Zen introduced a number of new x86 instructions:

  • ADX - Multi-Precision Add-Carry Instruction extension
  • RdRand - Hardware-based RNG
  • SMAP - Supervisor Mode Access Prevention
  • SHA - SHA extensions
  • CLFLUSHOPT - Flush Cache Line
  • XSAVE - Privileged Save/Restore
  • CLZERO - Zero-out Cache Line (AMD exclusive)

Block Diagram

Individual Core

DIL16 Blank.svg Preliminary Data! Information presented in this article deal with a microprocessor or chip that was recently announced or leaked, thus missing information regarding its features and exact specification. Information may be incomplete and can change by final release.
zen block diagram.svg

Memory Hierarchy

  • Cache
    • L1I Cache:
      • 64 KiB 4-way set associative
        • 32 B line size
        • shared by the two threads, per core
    • L1D Cache:
      • 32 KiB 8-way set associative
        • 32 B line size
        • write-back policy
    • L2 Cache:
      • 512 KiB 8-way set associative
      • 32 B line
      • write-back policy
    • L3 Cache:
      • 2 MiB/core, shared across all cores.
      • Up to 16-way set associative
      • Write-back policy
    • System DRAM:
      • 2 Channels

Zen TLB consists of dedicated level one TLB for instruction cache and another one for data cache. Additionally there is a unified second level TLB.

  • TLBs
    • BP TLB
      • 8 entry L0 TLB, all page sizes
      • 64 entry L1 TLB, all page sizes
      • 512 entry L2 TLB, no 1G pages
    • DTLB
      • 64 entry, all page sizes
    • STLB
      • 1.5K entry, no 1G pages

Pipeline

amd zen hc28 page 0004.jpg

Zen presents a major design departure from the previous couple of microarchitectures. In the pursuit of remaining competitive against Intel, AMD went with a similar approach to Intel's: large beefier core with SoC design that can scale from extremely low TDP (fanless devices) to supercomputers utilizing dozens of cores. As such, Zen is aimed at replacing both Excavator (AMD's previous performance microarchitecture) and Puma (AMD's previous ultra-low power arch). In addition to covering the entire computing spectrum through power efficiency and core scalability, another major design goal was 40% uplift in single-thread performance (i.e. 40% IPC increase) from Excavator.
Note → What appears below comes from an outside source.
Simulation summary

CaYPd6Au4 (Immm) by r²SCAN+SOC (remark: doubtful: the cell and its end members may not have kept one structure) → mixing enthalpy with respect to P6/mmm CaPd3Au2 and P6/mmm YPd3Au2 -2.668 meV/atom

The large increase in performance is the result of major redesigns in all four areas of the core (the front end, the execution engine, and the memory subsystem) as well as Zen's new SoC CCX (CPU Complex) modular design. The core itself is wider and all around bigger (roughly every component had its capacity substantially increased). The improvement in power efficiency is the result of the 14 nm process used as well as many low-power design methodologies that were utilized early on in the design process (Excavator has been manufactured on GF's 28 nm process). AMD introduced various components (such as their new prediction flow and forwarding mechanisms) that eliminate the need for operations to go through the high power ALUs and decoders, increasing the overall power efficiency and throughput.

Broad Overview

At a very broad view, Zen shares some similarities with its predecessor but introduces new elements and major changes. Each core is composed of a front end (in-order area) that fetches instructions, decodes them, generates µOPs and fused µOPs, and sends them to the Execution Engine (out-of-order section). Instructions are either fetched from the L1I$ or come from the µOPs cache (on subsequent fetches) eliminating the decoding stage altogether. Zen decodes 4 instructions/cycle into the µOP Queue. The µOP Queue dispatches separate µOPs to the Integer side and the FP side (dispatching to both at the same time when possible).

amd zen hc28 overview.png

Unlike many of Intel's recent microarchitectures (such as Skylake and Kaby Lake) which make use of a unified scheduler, AMD continue to use a split pipeline design. µOP are decoupled at the µOP Queue and are sent through the two distinct pipelines to either the Integer side or the FP side. The two sections are completely separate, each featuring separate schedulers, queues, and execution units. The Integer side splits up the µOPs via a set of individual schedulers that feed the various ALU units. On the floating point side, there is a different scheduler to handle the 128-bit FP operations. Zen support all modern x86 extensions including AVX/AVX2, BMI1/BMI2, and AES. Zen also supports SHA, secure hash implementation instructions that are currently only found in Intel's ultra-low power microarchitectures (e.g. Goldmont) but not in their mainstream processors.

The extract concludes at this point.